Disagreement over his final resting place had escalated since the bishop's death, aged 92, Dec. 11. He had demanded burial at Lulong Cemetery, where the diocese's first bishop, Ernst Guerts, was interred in 1940.

The site became a church cemetery after several priests and nuns were buried there but it was wrecked during the political turmoil of the 1950s, shortly after the communists took power.

Since then, it has been used as farmland, and in 1993 – with the government’s permission – Liu reburied Geurts and other clergy in a corner of the over 6 acre site.

The late bishop had demanded the return of the site several times during his lifetime.

Bishop Peter Fang Jingping told that the government has effectively ended the dispute by purchasing a new 0.33 hectare plot at Beigang village in Qianxi county to replace the former cemetery. The appeased parishioners agreed to bury Liu there.

Fang denied rumors that the government has also paid compensation of 1.5 million yuan (US$247,000) to the diocese.

The diocese in Hebei province had announced on Dec. 17 that it would not bury Liu unless the government returned the disputed land.

In response, officials came to the cathedral the next day and took clergy away to offices of the State Administration for Religious Affairs. The mobile phones of all priests and nuns in Tangshan were also monitored.

After days of negotiation, government negotiators warned the diocese that discussions would be closed if they did not accept the alternative plot in Beigang, according to a Church source who asked not to be named.

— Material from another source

Learned estimates of DFT results for real and hypothetical materials (not calculations).

With ML-DFT-r2SCAN, we obtain for In$_7$GaTe$_4$O$_{24}$ (P1) a r2SCAN-BTE orientationally averaged lattice thermal conductivity at 300 K in the isotopically pure limit of 6 W m⁻¹ K⁻¹. With ML-DFT-r2SCAN, we obtain for Ca$_3$ScRhO$_6$ (R$\bar{3}$c) (evaluated at temperature T = 300 K) an isotopically pure κ$_{ph}$ of 5 W m⁻¹ K⁻¹. Calculations on NaCdCrF$_6$ (P321) (evaluated at temperature T = 300 K) with ML-r²SCAN+U yield an isotopically pure κ$_{ph}$ of 1.8 W m⁻¹ K⁻¹. With ML-r²SCAN+rVV10, we obtain for Na$_3$BiCl$_6$ (C2) a r2SCAN-BTE orientationally averaged lattice thermal conductivity at 300 K in the isotopically pure limit of 0.6 W m⁻¹ K⁻¹. With ML-DFT-r2SCAN, we obtain for LuBiS$_3$ (R3c) a r2SCAN-BTE orientationally averaged lattice thermal conductivity at 300 K in the isotopically pure limit of 2.0 W m⁻¹ K⁻¹. Calculations on Zn2AsN3 (Cmc21) with ML-r²SCAN+rVV10 yield a r2SCAN-BTE orientationally averaged lattice thermal conductivity at 300 K in the isotopically pure limit of 41 W m⁻¹ K⁻¹. With ML-DFT-r2SCAN, we obtain for BaSrCa2Ti4Si4O20 (P-1) (at 300 K) an isotopically pure κ$_{ph}$ of 3.2 W m⁻¹ K⁻¹. With ML-DFT-r2SCAN, we obtain for Ta3Co3GaSiAs (C222) (at 300 K) an isotopically pure κ$_{ph}$ of 22 W m⁻¹ K⁻¹. With ML-r²SCAN+rVV10, we obtain for Sr$_5$Mn$_6$In$_6$S$_{20}$ (Cccm) a r2SCAN-BTE orientationally averaged lattice thermal conductivity at 300 K in the isotopically pure limit of 1.2 W m⁻¹ K⁻¹. Calculations on Ca$_{10}$Cr$_3$Sb$_5$Rh$_2$O$_{30}$ (P2$_1$/m) (evaluated at temperature T = 300 K) with ML-r²SCAN+U yield an isotopically pure κ$_{ph}$ of 6 W m⁻¹ K⁻¹. With ML-r²SCAN+rVV10, we obtain for AgMgGaTe$_3$ (Cm) (evaluated at temperature T = 300 K) an isotopically pure κ$_{ph}$ of 2.1 W m⁻¹ K⁻¹. With ML-DFT-r2SCAN, we obtain for BaLa2In2Se7 (P42/mnm) (at 300 K) an isotopically pure κ$_{ph}$ of 0.7 W m⁻¹ K⁻¹. With ML-DFT-r2SCAN, we obtain for AuAlO2 (P63/mmc) (at 300 K) an isotopically pure κ$_{ph}$ of 40 W m⁻¹ K⁻¹. Calculations on Ba$_2$Ra$_4$Y$_6$S$_{15}$ (P2$_1$/m) (evaluated at temperature T = 300 K) with ML-DFT-r2SCAN yield an isotopically pure κ$_{ph}$ of 1.7 W m⁻¹ K⁻¹. Calculations on CsDyBi2O5 (P21212) (temperature: 300) with ML-r²SCAN+rVV10 yield a r2SCAN-BTE orientationally averaged lattice thermal conductivity at 300 K in the isotopically pure limit of 1.9 W m⁻¹ K⁻¹. With ML-r²SCAN+rVV10, we obtain for MgZnSn$_2$As$_2$P$_2$ (R3m) (evaluated at temperature T = 300 K) an isotopically pure κ$_{ph}$ of 13 W m⁻¹ K⁻¹. Calculations on AgTcO$_4$ (I4$_1$/a) with ML-DFT-r2SCAN yield a r2SCAN-BTE orientationally averaged lattice thermal conductivity at 300 K in the isotopically pure limit of 0.9 W m⁻¹ K⁻¹. With ML-r²SCAN+rVV10, we obtain for Tm4Se3S3 (I213) a r2SCAN-BTE orientationally averaged lattice thermal conductivity at 300 K in the isotopically pure limit of 2.4 W m⁻¹ K⁻¹. Calculations on LiGa$_2$PN$_4$ (I$\bar{4}$) (evaluated at temperature T = 300 K) with ML-DFT-r2SCAN yield an isotopically pure κ$_{ph}$ of 62 W m⁻¹ K⁻¹. Calculations on Y2Fe2Ni19TeO26 (Pmn21) (at 300 K) with ML-r²SCAN+U yield an isotopically pure κ$_{ph}$ of 7 W m⁻¹ K⁻¹. Calculations on C$_8$H$_{14}$O$_2$N$_2$ (P$\bar{1}$) (evaluated at temperature T = 300 K) with ML-DFT-r2SCAN yield an isotopically pure κ$_{ph}$ of 2.0 W m⁻¹ K⁻¹. With ML-r²SCAN+U, we obtain for Na2Li2InGeO6 (C2) (at 300 K) an isotopically pure κ$_{ph}$ of 2.9 W m⁻¹ K⁻¹. With ML-DFT-r2SCAN, we obtain for Zr9O3N10 (P21/m) a r2SCAN-BTE orientationally averaged lattice thermal conductivity at 300 K in the isotopically pure limit of 6 W m⁻¹ K⁻¹. Calculations on Y$_3$AlTe$_6$ (I4$_1$/amd) (evaluated at temperature T = 300 K) with ML-r²SCAN+rVV10 yield an isotopically pure κ$_{ph}$ of 1.7 W m⁻¹ K⁻¹. With ML-DFT-r2SCAN, we obtain for Pb3NdAlTi3O12 (R3c) (temperature: 300) a r2SCAN-BTE orientationally averaged lattice thermal conductivity at 300 K in the isotopically pure limit of 1.6 W m⁻¹ K⁻¹. Calculations on Cu$_9$Be$_4$AsSi$_4$B$_2$S$_{20}$ (I$\bar{4}$) with ML-DFT-r2SCAN yield a r2SCAN-BTE orientationally averaged lattice thermal conductivity at 300 K in the isotopically pure limit of 6 W m⁻¹ K⁻¹. With ML-r²SCAN+rVV10, we obtain for RhI$_3$ (C2/m) (evaluated at temperature T = 300 K) an isotopically pure κ$_{ph}$ of 4 W m⁻¹ K⁻¹. Calculations on BaCeN2 (R-3m) (temperature: 300) with ML-r²SCAN+rVV10 yield a r2SCAN-BTE orientationally averaged lattice thermal conductivity at 300 K in the isotopically pure limit of 4 W m⁻¹ K⁻¹. Calculations on Pb$_2$CdS$_2$Br$_2$ (P$\bar{1}$) (evaluated at temperature T = 300 K) with ML-r²SCAN+rVV10 yield an isotopically pure κ$_{ph}$ of 0.7 W m⁻¹ K⁻¹. Calculations on As2O5 (C2/c) (at 300 K) with ML-DFT-r2SCAN yield an isotopically pure κ$_{ph}$ of 13 W m⁻¹ K⁻¹. Calculations on Mg$_4$FeS$_5$ (R$\bar{3}$m) with ML-DFT-r2SCAN yield a r2SCAN-BTE orientationally averaged lattice thermal conductivity at 300 K in the isotopically pure limit of 5 W m⁻¹ K⁻¹. Calculations on KFeCl$_2$F (P4/mmm) (evaluated at temperature T = 300 K) with ML-r²SCAN+U yield an isotopically pure κ$_{ph}$ of 1.8 W m⁻¹ K⁻¹.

“The provincial government did not want to get involved in a standoff,” said the source. “The officials of Tangshan also felt that they had little room to maneuver because Lulong county, belonging to neighboring Qinhuangdao city, was not under their administration,” he added.

“It is Christmas and the standoff has lingered for days, so the most important thing was to bury the bishop first.”

The agreement was accepted by the local clergy but a small group of laypeople criticized it. One churchgoer, who spoke on condition of anonymity, said he could understand it was a difficult decision for the clergy and “a partial win” for the Church as the government made a significant concession.

“However, we laypeople also helped in the fight for the property. The clergy should have let us know before closing the deal with the government. We think they were too easy in accepting the offer,” he said.